In other words, normal photoelectron spectroscopy gives a set of intensities when the species absorbs a single photon with enough energy to remove a single electron (i.e., orbital energies). This process happens on the femtosecond timescale, so it's essentially a "frozen orbital" technique. There's no time to sample the electronic structure of the resulting cation.

Also, the PES of $\ce{[CH4]+}$ is completely different (seen here), because of the Jahn-Teller distortion. The geometry is $C_{2v}$ and thus there are many more electronic transitions - it actually gets quite complicated.

• Geoff, thanks for your answer. I'm probably not being clear because I'm not very clear on my own question. I understand that PES is a one photon process. What I'm asking is, doesn't the energetics or MO description of the product ($\ce{[CH4]^+}$ in this case) play some role in determining the energetics of the ejected electron?
– ron
May 27 '15 at 2:33
• @ron Nope. PES is a fast process. While it's possible to do time-resolved PES you need femtosecond pulses. The best description is the "frozen orbital" approximation. The electron is ejected before it can sample the ionized product. May 27 '15 at 2:48
• @ron There are techniques where the ion matters. For example, in electrochemistry, such as cyclic voltammetry, the ionization process matters in determining the shape and peak potential. May 27 '15 at 2:49
• I dug up a PES of $\ce{[CH4]+}$ which shows in Figure 11 the spectra is quite different. May 27 '15 at 2:58

To begin with, I am not really well-versed in this area, so would appreciate any input/corrections.

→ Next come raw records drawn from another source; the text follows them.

Simulation summary

TiIr2Al8 in Immm, Ag substituting for Ir, 1 in 6 / PBEsol / density of states within about 0.4 eV of the Fermi energy: 0.267 states/eV per atom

According to r²SCAN, Zr6GeBi2 in P-62m (P-62m order with 50% unlike pairs) has a DOS near E_F (about ±0.4 eV) of 0.602 states/eV per atom.
According to r²SCAN, Sc8Ru6CoRh in Cmmm (+4.5% uniaxial strain along [010], other dimensions held) has a computed VBM–CBM gap of 0.0 eV.
At the PET-OMat-S (machine-learned potential) level, tetragonal TaNbPd in P4/nmm shows a compression modulus of 180 GPa.
According to PET-OMat-S (machine-learned potential), Heusler VFe₂Al (+1% isotropic strain within the (001) plane) has a volume of 12 Å³/atom.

Computed values

Crystal	Space group	Functional	Remark	Cell volume per atom [A^3/atom]	expt.
Co3RhCu4Al8	Imm2	PET-OMat-S (machine-learned potential)	-	12.8	-
Hf2Pt2AlSb	I-42d, no. 122	PBEsol	-	20.1	-
NiTeO4	Imma, no. 74	PET-OMat-S+D3(BJ) (machine-learned potential)	not the ground state	13.2	-
Pb2GeBr6	C2/m, no. 12	r2SCAN+rVV10	-	33.0	-
Ti3NiAl6	Amm2	MACE-MPA-0 (machine-learned potential)	-	15.3	-
TiWGe2Si2	F222, no. 22	PET-OMAD-S (machine-learned potential)	-	14.3	-
BaAl2Te4	P4/nbm, no. 125	HSE06	-	35.7	volume = 34.77 Å³/atom (diffraction)
MgPb2I6	C2/m	HSE06+D3	-	41.7	-
SrCdAsI	R-3m	rVV10	-	33.1	-
CaCuIn	P-62m	r²SCAN	-	22.0	-
K4NaAt5	R-3m, no. 166	r²SCAN	-	45.8	-
SnPtTe4	P-1	rev-vdW-DF2	-	28.9	-
Zr2NiPt	Pmc21, no. 26	HSE06	-	17.8	-
CaCuAu3Al8	C2/m, no. 12	MACE-MPA-0 (machine-learned potential)	-	17.2	-
KSrSb	P63/mmc	MACE-MPA-0 (machine-learned potential)	-	35.1	-
clausthalite (lead(II) selenide)	-	PBEsol	-	28.4	volume = 28.45 Å³/atom (120 K, diffraction)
Computed values

Compound	Space group	System	Theory	Remark	Result	experimental value
NaH2I	P21/m	-	DFT-LDA	-	theoretical largest energy gap near the Fermi level 4.224 eV; theoretical energy separation between the highest filled and lowest empty states 4.224 eV	-
FeRuAg2O8	I-4	-	OFR2	-	density of states within about 0.4 eV of the Fermi energy 0.298 states/eV per atom; spin polarization around the Fermi energy 27.22 %; largest local magnetic moment (spin contribution) 0.969 Bohr magnetons	-
Ag4CuIn	Cm	neutral In vacancy (13-fold site), 36-atom cell, from the pure elements	hybrid DFT (HSE06)	doubtful: it includes the strain energy of another functional's geometry	formation energy 0.89 eV	-
Mg3Y3AgZn2	P-62m	(10-10) surface, 19.4 Å film	DFT (PBEsol)	-	E_vac − EF 3.16 eV	-
Pd12AgSn3	P4/mmm	neutral Ag-on-Sn antisite (site 1 of 2), relative to the pure elements, supercell of 32 atoms	hybrid DFT (HSE06)	doubtful: it includes the strain energy of another functional's geometry	formation energy 2.30 eV	-
YTaN2O	Pmc21	-	LAK	-	theoretical energy gap 3.03 eV	YTaN2O (alloy, Pnma): band gap 2.1 eV (diffuse reflectance)
stannite Cu2CdGeSe4	I-42m	Sc substitutional on Cd, 1-in-5 replacement	MACE-MPA-0+D3(BJ) (machine-learned potential)	-	ΔE_sub -1.87 eV	-
Cs2MnF2Cl4	I4/mmm	(100) face, 10.3 Å thick	DFT (PBEsol)	-	CBM depth below vacuum 5.45 eV	-
Zr4NbN5	R-3m	neutral Zr vacancy (site 1 of 2), 30-atom host supercell	DFT (r2SCAN)	-	average outward displacement of the defect's nearest neighbors 0.087 Å; maximum displacement of a host atom from its unrelaxed position 0.224 Å	-
LaVN2	P31	O substituting for N, 1 in 18	r2SCAN+rVV10	-	density of states within about 0.4 eV of the Fermi energy 0.606 states/eV per atom	-
Sc6PtBi2	P31m	neutral Bi vacancy, 27-atom host supercell	hybrid DFT (HSE06)	-	density of states within about 0.4 eV of the Fermi energy 0.829 states/eV per atom	-
SrSeO3	Pnma	-	r2SCAN+D3(BJ)-ATM	-	theoretical energy gap 4.42 eV	-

Wikipedia is correct on the matter; the photoelectron spectrum of methane is not a proof that hybrid orbitals are incorrect. The same can be said of water, ammonia, and so on. When one says that two peaks in the PES are observed and that it must correspond to two different levels, Koopmans' theorem is being implicitly invoked:

$$\mathrm{IP} = -\varepsilon_i$$

Here, $\mathrm{IP}$ refers to the experimental ionisation potential, and $\varepsilon_i$ refers to the energy of a canonical orbital $|\chi_i\rangle$, which are obtained by solving the Hartree–Fock equations:

$$\hat{f}|\chi_i\rangle = \varepsilon_i|\chi_i\rangle$$

The problem with applying this theorem to hybrid orbitals is that hybrid orbitals are not eigenfunctions of the Fock operator; the hybrid orbitals $\phi_i$ are obtained by some unitary transformation of the canonical orbitals $\chi_i$.

$$\begin{pmatrix} \phi_1 \\ \phi_2 \\ \vdots \\ \phi_i \end{pmatrix} = \mathbf{U}\begin{pmatrix} \chi_1 \\ \chi_2 \\ \vdots \\ \chi_i \end{pmatrix}; \qquad \mathbf{U}^{-1} = \mathbf{U}^\mathrm{T}$$

and Koopmans' theorem does not apply after a unitary transformation, as has been explained in this question. So, the PES cannot be used as proof for the non-existence of hybrid orbitals, since the peaks in the PES cannot be linked to energies of hybrid orbitals.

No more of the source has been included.